Directions →
Using the text on bars and gastropubs, answer these short questions.
(a) Which four ingredients are mixed in the Sausage of the Sea?
(b) What is the Fidy-Fidy burger at the Lokal finished with?
(c) How late does happy hour go at the poolside beer/wine bar?

Excerpt →
--------------------

A gastropub with housemade sausage might not sound particularly special, but when you find out that their Sausage of the Sea has a mix of salmon, fresh octopus, dry sea scallops and herbs, you'll definitely want to make a beeline in that direction. Add to that their house-cured bacon, TVs, and rare craft German beers (some of which get mixed with duck into another housemade sausage) and the spot is a must-visit.
The central island bar at Yard House is ringed by an impressive array of tap handles, ranging from familiar classics to intriguing selections you've never actually seen in person before. On top of all that, the menu of American fusion cuisine includes street taco plates, steaks, pan-seared ahi tuna, and roasted turkey pot pie.
Don’t let the graffiti-covered brick walls and cassette tape mosaics fool you: far from an average dive bar, the Lokal is a sustainability-conscious gastropub, slinging surprisingly healthy bar fare. Regulars frequent this Coconut Grove spot for favorites like the Fidy-Fidy burger, made with house-ground beef and bacon, finished with melted Monterey jack cheese and sweet onion marmalade, as well as smaller bites like the perfectly crispy sweet potato fries. We suggest ordering a craft beer and heading for the patio: given the special food menu for dogs, it’s a popular spot for puppies.
A casual microbrewery that puts emphasis on the food, so you can nosh on American fare ranging from the more simple pub food to quality seafood. They also host live entertainment throughout the week, including karaoke, blues, and open mic/jazz sessions.
Who doesn't love a poolside beer/wine bar with mosaic blue tile walls, a flatscreen for games, and seating around said pool? Chow down artisan pizzas, or an 8oz Angus burger with bacon and feta, because happy hour goes til 8pm.
Rarely does one encounter a dive bar that places such emphasis on skillfully crafted food with elegant presentation. For those who crave a chill ambience (think: repurposed wooden walls, dim lights, and chalkboard drink specials) with gourmet flavors, 180 Degrees at the DRB offers a respite. It’s a gastropub that marries traditional culinary techniques with bar fare, leaving locals raving about their signature 50/50 burger (a house-ground patty of chorizo and beef, topped with queso frito, spicy lime aioli, and a fried egg) not to mention their rotating list of over 50 draft beers.

--------------------

Material provided →
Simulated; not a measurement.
{"formula": "ZrPd4Au7", "space_group": "P-1", "property": "electric field gradients and quadrupole couplings", "method": {"name": "r²SCAN", "program": "our DFT code", "known_error": "In our tests on 74 crystals, 83 quadrupole couplings of various elements lay typically 10% from the measured ones, and within 25% four times in five, though small ones can be far off."}, "notes": ["The gradients are for atoms at rest. Vzz is the tensor's principal value of largest size. A coupling is the size of eQVzz/h, for the isotope's tabulated quadrupole moment Q (Stone, IAEA, INDC(NDS)-0833, 2021). A site's number counts its element's sites in the structure's order. The gradients are calculated with harder PAW data than usual, which can change the gradients at elements other than Au by about a tenth.", "Spin–orbit coupling is left out, which can move the gradients at and beside Au. In our tests it moved some heavy elements' by next to nothing, and Bi's in Bi₂Se₃ by over half."], "caution": "Some of these results are doubtful; see the notes after them.", "values": {"sites": {"Zr": {"Vzz_1e21_V_per_m2": 3.33, "asymmetry": 0.35, "isotope": "91Zr", "quadrupole_coupling_size_MHz": 14.2, "highest_NQR_line_MHz": 4.15}, "Pd1": {"Vzz_1e21_V_per_m2": 6.71, "asymmetry": 0.14, "isotope": "105Pd", "quadrupole_coupling_size_MHz": 107, "highest_NQR_line_MHz": 32.0}, "Pd2": {"Vzz_1e21_V_per_m2": 6.4, "asymmetry": 0.21, "isotope": "105Pd", "quadrupole_coupling_size_MHz": 102, "highest_NQR_line_MHz": 30.4}}}, "structure": {"cell": {"a": 5.79, "b": 6.376, "c": 6.464, "alpha": 95.61, "beta": 116.51, "gamma": 103.4}, "sites": [["Zr", "1a", 0, 0, 0], ["Pd", "2i", 0.2468, 0.3289, 0.8389], ["Pd", "2i", 0.4898, 0.3225, 0.3289], ["Au", "1d", 0.5, 0, 0], ["Au", "2i", 0.0017, 0.338, 0.335], ["Au", "2i", 0.2456, 0.9984, 0.4968], ["Au", "2i", 0.2597, 0.6628, 0.1695]], "relaxed_in": "r²SCAN", "starting_structure": "a calculated one from the Alexandria database"}, "ground_state": {"method": "r²SCAN", "program": "our DFT code", "energy_above_hull_meV_per_atom": 45, "magnetic_order": "none"}, "notes_on_the_results": {"notes": ["By Löwdin's projections, Au1's d orbitals hold 9.68 electrons, and dxy + dx²−y² − (dxz + dyz)/2 − dz² is +0.08, with z along the axis of Vzz; Au2's d orbitals hold 9.71 electrons, and dxy + dx²−y² − (dxz + dyz)/2 − dz² is +0.05, with z along the axis of Vzz; Au3's d orbitals hold 9.72 electrons, and dxy + dx²−y² − (dxz + dyz)/2 − dz² is +0.06, with z along the axis of Vzz. These counts move charge from anions to cations, so they compare only between sites with like neighbours, and to about 0.03 electron. A positive imbalance makes Vzz more positive, but uneven p orbitals, which aren't counted, often outweigh it.", "The gradient at Pd1 and Pd2 is what is left of large parts that cancel. In our repeats of gradients over 0.3 × 10²¹ V/m² that passed our other checks, our DFT code's and VASP's sizes differed by over a quarter at 3 of 36 sites of Pd and 12 of 55 of Pt.", "At Zr, Pd1 and Pd2, a coarser mesh of k-points may change the gradient by up to a quarter, or by 0.04 × 10²¹ V/m² where it is small."]}, "run_times": {"this_property": ["Our DFT code, r²SCAN single point with electric field gradients, 2 runs (12 atoms, 800 eV cutoff): 68 s (504 k-points) and 2.0 min (990 k-points) on 16 vCPUs (AMD EPYC).", "Our DFT code, r²SCAN single point (12 atoms, 504 k-points): 42 s on 16 vCPUs (AMD EPYC).", "Together these used 62 vCPU-minutes."]}}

--------------------

Written answer →
(a) Salmon, fresh octopus, dry sea scallops and herbs.
(b) Melted Monterey jack cheese and sweet onion marmalade.
(c) Until 8pm.